Sunday, April 26, 2009

3rd Diving Trip

Practice makes perfect. I'm finally comfortable with navigating in fins and breathing through the regulator. Yippie!

The next step would be to feel confident in taking off my mask and putting it back on. Only then will I feel good enough to take the Advanced Course.

Other than the super duper frustatingly annoying sandfly bites and the long journeys, I am actually starting to enjoy diving. :)



Aren't you glad?

Sunday, April 19, 2009

Time To Blog

I am bloated again. Soooo irritating.

I am seriously saddened by the fact that I am going to be stuck in this school for the next three years.
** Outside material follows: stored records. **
## wurtzite cadmium telluride (space group P6<sub>3</sub>mc), pressurized to 6 GPa
HSE06@PBE results
calculated band-gap energy: 1.77 eV
experiment: CdTe (P63mc): band gap = 1.47 eV (film, UV-Vis absorption)

## body-centered cubic sodium, pressurized to 2 GPa
PET-OMAD-S (machine-learned potential) results
G<sub>H</sub>: 3.49 GPa
E<sub>VRH</sub>: 9.72 GPa
C11: 15.88 GPa
C12: 14.21 GPa
C44: 8.07 GPa
ν<sub>VRH</sub>: 0.390
experiment: Na (Im-3m) at ambient pressure: shear modulus = 2.53 GPa, C44 = 4.19 GPa (single crystal, 299 K, adiabatic); Na (bcc, Im-3m) at ambient pressure: Young's modulus = 6.8 GPa, C11 = 7.69 GPa (single crystal, 299 K, adiabatic), C12 = 6.1 GPa (single crystal, 298 K), Poisson's ratio = 0.34 (298 K)

## tetragonal GaAl<sub>2</sub>PAs<sub>2</sub> (space group I-4m2)
DFT-PBEsol results
static k value: 12.4

## AlB2-type niobium diboride (space group P6/mmm), uniaxial strain ∥ [0001]: +0.5%
DFT (LDA) results
electronic DOS in a window of about ±0.2 eV centered on the Fermi energy: 0.336 states/eV per atom
avg. Fermi velocity v<sub>F</sub>: 8.280 10⁵ m/s

## LaCu2 (space group P6/mmm), +2.4% uniaxial strain along [0001]
DFT-PBEsol results
phonon-limited in-plane resistivity ρ<sub>ab</sub> at room temperature: 14.77 micro-ohm cm
phonon-induced electrical resistivity in the c direction at room temperature: 26.24 micro-ohm cm
electron-phonon coupling constant λ: 0.404
electronic MFP λ<sub>e</sub> (T = 300 K): 6.719 nm

## trigonal CaMg<sub>2</sub>As<sub>2</sub> (space group P-3m1), +1.5% (0001) biaxial strain
DFT-PBEsol results
remark: without LO-TO splitting
highest-frequency Γ mode without LO–TO splitting: 270 cm-1

## rock-salt LaS (space group Fm-3m), -1% biaxial strain in the (001) plane
DFT-r2SCAN results
atomic volume: 25.1 Å3/atom
experiment: unstrained LaS (Fm-3m): volume = 25.08 Å³/atom (diffraction)

## CsK3Cl4 (space group Pm-3m)
DFT-PBEsol results
formation energy: -1.96 eV per atom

I am even more saddened when I woke up from my dream of being a tai tai.

I am at least comforted at the thought of having him for the next 5 decades or so.

I am thrilled at the thought of spending the rest of my life with someone I am currently madly in love with, even though sometimes I don't realise it.
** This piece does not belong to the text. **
Simulation summary

monoclinic La3Sc2P5 (C2/m), at 6 gigapascals by DFT-PBEsol -> lattice parameter along the a axis 13.01 angstrom, unit cell dimension b 3.949 angstrom, cell parameter along the c axis 9.689 angstrom, density 5.060 g/cc, mean nearest-neighbor separation 2.721 angstrom, average nearest-neighbor distance at the 6-coordinate P site 2.795 angstrom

I am sleepy and need to sleep now.



Wouldn't it be nice if the world was cadbury...

Wednesday, April 8, 2009

Bitch

When I first cried tears of indignation, I thought I was plain unlucky and she was probably having PMS.
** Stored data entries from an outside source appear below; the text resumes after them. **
First-principles data

crystal	system	method	remark	electric quadrupole interaction constant C_Q(⁶⁷Zn) [MHz]
amorphous InGaZnO<sub>4</sub> with a low mass density of 4.75 g cm⁻³	Zn atom (bonded to 4 O at 1.93 to 1.99 Å), defect-free quenched configuration #4	r2SCAN with semicore states	such values missed their lab check; a learned potential made the glass	-12.5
| Compound | Case | Theory | Remark | Result |
|---|---|---|---|---|
| ZrO₂ (polar orthorhombic, No. 29) doped with Ca and Mo on 3.12% and 3.12% of the cation sites respectively | stress-free, one quasi-random Zr30CaMoO64 cell | DFT-LDA | not checked against measurements | cell length a 5.215 angstrom; b lattice parameter 5.018 angstrom; c-axis length 5.036 angstrom |
| Ta at the (20-21)[1-210] symmetric tilt grain boundary in hcp Ru | substituting for Ru, 1.39 solute atoms per nm² | r2SCAN meta-GGA | - | minimum Ta–Ru separation 2.69 angstrom; Ta solute Bader net charge 1.41 e; extra boundary-normal displacement of the grains compared with the clean boundary (positive = expansion) 0.03 angstrom |
| B20 ruthenium monosilicide | point defect Moᵢ | r2SCAN meta-GGA | the spin is unsure; a lower state may be missing | number of unpaired spins in charge state +3 1; number of unpaired spins in charge state +2 0.0; local magnetic moment on the Mo atom in charge state +3, within its PAW sphere 0.05 μ_B |
| isolated neutral Zr–Te diatomic system | lowest electronic state found, relative to the separate atoms | scalar-relativistic PBE0 | not checked against measurements | interatomic potential at 2.4 Å -4.101 eV |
Calculated properties

polar o-phase (Pca21) Hf$_{0.5}$Zr$_{0.5}$O$_{2}$ (111) film with 5 layers of metal ions and vacuum on both sides, P along c, Hf and Zr ordered on alternate planes, F substituted for 4 O per 45 Å² on each face, 2 F per O removed by LDA on r2SCAN+rVV10 geometries (remark: not checked against measurements) -> energy of the crystal that it was cut from relative to the bulk monoclinic (P21/c) phase 43.3 meV per cation, vacuum level at the polarization's positive face minus that at its negative face -0.61 eV
polar o-phase (Pca21) HfO$_{2}$ (001) film with 2 layers of metal ions and vacuum on both sides, uncapped film with its in-plane lattice relaxed, polar direction c, areas of the unrelaxed cut, sides named by that cut's polarization by r2SCAN+rVV10 (remark: not checked against measurements) -> energy of the crystal that it was cut from relative to the bulk monoclinic (P21/c) phase 44.8 meV per cation
substrate-free ZrO$_{2}$ film 5 cation layers thick, cut parallel to the (111) plane of the non-polar Pbcn crystal, 2 adsorbed H$_{2}$O per face per 48 Å² surface unit cell, indices based on a 5.0 × 5.6 × 5.2 Å unit cell by r2SCAN+rVV10 (remark: not checked against measurements) -> energy of the crystal that it was cut from relative to the bulk monoclinic (P21/c) phase 142.5 meV per cation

When it happened again barely a week later, I firmly believe that the problem lies with her; she's trying ways and means to make my life difficult. But being inferior in position, I can't possibly win her.

Now, after repeated bullying incidents and after realising that she has no right to treat me like this, I have decided to stand up for myself, probably risking my grade for this practicum. I have already thought of ideas to do her in. If she wanna be despicable, then I can be ten times as ruthless as she can ever possibly be. Just watch me. I'll make sure she lives in fear everyday. (It'd be great if she ended up in IMH.)


I may be small but never underestimate the power within.